# Optimize sorting matrix entries by row and column

I am writing a routine to store an $$M$$-by-$$N$$ sparse matrix in a balanced binary tree. The insertion routine calls a comparison function to determine where a new matrix entry $$(i,j)$$ should be inserted in the tree. I am defining the ordering of the matrix elements simliar to how C handles a row-major ordered dense matrix. In particular, a matrix element $$(i_a,j_a)$$ comes before $$(i_b,j_b)$$ if: $$N i_a + j_a < N i_b + j_b$$ I need to write a routine which returns $$-1$$ if $$(i_a,j_a)$$ is less than $$(i_b,j_b)$$, $$+1$$ if $$(i_a,j_a)$$ is greater than $$(i_b,j_b)$$ and $$0$$ if they are equal. I want this routine to be as fast as possible since I will be calling it hundreds of millions of times.

I’ve tried two options so far, which I implement as macros to avoid the overhead of a function call.
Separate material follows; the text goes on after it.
LAK on r²SCAN geometries predicts that an O atom (bonded to 2 In and 2 Zn; 2.84 Å from the defect) at an O vacancy (charge +2; the missing O was bonded to 2 Ga and 1 Zn; nearest metals Ga at 2.1 Å, Ga at 2.7 Å, Zn at 2.7 Å, Ga at 3.4 Å and Zn at 3.9 Å) in amorphous InGaZnO4 quenched at 270 K/ps (remark: such values missed their lab check; a learned potential made the glass) has an electric quadrupole coupling constant C_Q of the O-17 nucleus of 2.33 MHz.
First-principles data

- BiO4Ta in Cmc21: DFT-PBEsol lowest optical phonon at the zone centre (negative if imaginary) 24.62 cm⁻¹, mean electronic relative permittivity 6.109, long-wavelength refractive index (mean over directions) 2.472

Option 1: Comparing rows first and then compare columns

``#define COMPARE(ia,ja,ib,jb) (ia < ib ? -1 : (ia > ib ? 1 : (ja < jb ? -1 : ja > jb))) ``

The worst case for this option is 4 comparisons between integers.

Option 2: Compare full linear index

``#define COMPARE(ia,ja,ib,jb) (ia*N + ja < ib*N + jb ? -1 : ia*N + ja > ib*N + jb) ``

The worst case for this option is 2 multiplies, 2 adds, and 2 comparisons (assuming the compiler optimizes so that the quantities $$N i_a + j_a$$ and $$N i_b + j_b$$ are computed only once).
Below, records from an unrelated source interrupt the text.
First-principles data

compound	space group	system	theory	result
CuAu11Si2	No. 8	near configuration	DFT (PBEsol)	DOS near EF (about ±0.4 eV) 0.314 states/eV per atom; pair association energy (negative favors association) 0.057 eV
NiTeO	No. 129	-	DFT (PBEsol)	DOS near EF (about ±0.4 eV) 0.750 states/eV per atom
MgHfZn2	No. 225	Li-for-Mg substitution, 1-in-8 replacement	DFT (r2SCAN)	DOS near EF (about ±0.4 eV) 0.288 states/eV per atom
NbW7	No. 166	neutral W-on-Nb antisite defect, 32-atom supercell	r2SCAN+D3(BJ)+SOC	DOS near EF (about ±0.4 eV) 0.366 states/eV per atom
Calculated properties

bulk Janus 3R-MoSSe (+2% isotropic strain within the (0001) plane) was studied in PBE+D3(BJ), where its lowest Γ-point phonon frequency excluding acoustic modes (imaginary reported as negative) equals 203.4 cm^-1, its orientationally averaged electronic relative permittivity ε_r,∞ equals 14.52 and its zero-frequency electronic refractive index (directional average) equals 3.810. Within PBEsol, rhombohedral InAgBr2 in R3m is found to have a theoretical min. direct gap of 1.755 eV. Within PBEsol+U, monoclinic RuFeSe4 in P2/m is found to have a lowest Γ-point phonon frequency excluding acoustic modes (imaginary reported as negative) of 133.2 cm^-1. tetragonal KLaTi2O6 in P4/mmm was studied in PBEsol, where its a-axis length equals 3.887 Å, its cell parameter along the c axis equals 7.804 Å, its theoretical density equals 5.208 g/cc, its average nearest-neighbor distance equals 2.092 Å, its smallest first-neighbour distance of lanthanum equals 2.638 Å and its first-shell La bond distance (max.) equals 2.748 Å.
First-principles data

Si5C (space group P3m1, no. 156), (11-20) surface, 7.2 Å thick layer
functional: PBEsol
mean density of states in a window of roughly ±0.2 eV centred on EF: 0.207 states/eV per atom

hexagonal TaSi2
functional: LDA
mean density of states in a window of roughly ±0.2 eV centred on EF: 0.366 states/eV per atom

HfCuGe (space group I4/mmm, no. 139), (001) surface, 6.7 Å thick layer
functional: LDA
mean density of states in a window of roughly ±0.2 eV centred on EF: 0.373 states/eV per atom

Hf3NbN4 (space group C2/m, no. 12)
functional: rVV10
mean density of states in a window of roughly ±0.2 eV centred on EF: 0.329 states/eV per atom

So far, Option 1 is a clear winner, and runs faster by around 20-30% on tests I have done.

My question is: can anyone suggest a way to optimize this even more, by somehow improving on Option 1, or perhaps suggesting a completely different method of sorting matrix elements in the tree?

Profiling has shown that a significant amount of time is spent in this comparison function, so it is worth it to me to make it as fast as possible.

Another idea I have is to use 2 levels of binary trees. The high-level tree uses only row indices for sorting. Then each node in that tree contains a pointer to another tree which uses the column indices for sorting. This way the comparison function only needs to compare two integers instead of 4. But having 2 levels of tree would make things more complicated. I have not implemented or benchmarked this approach yet.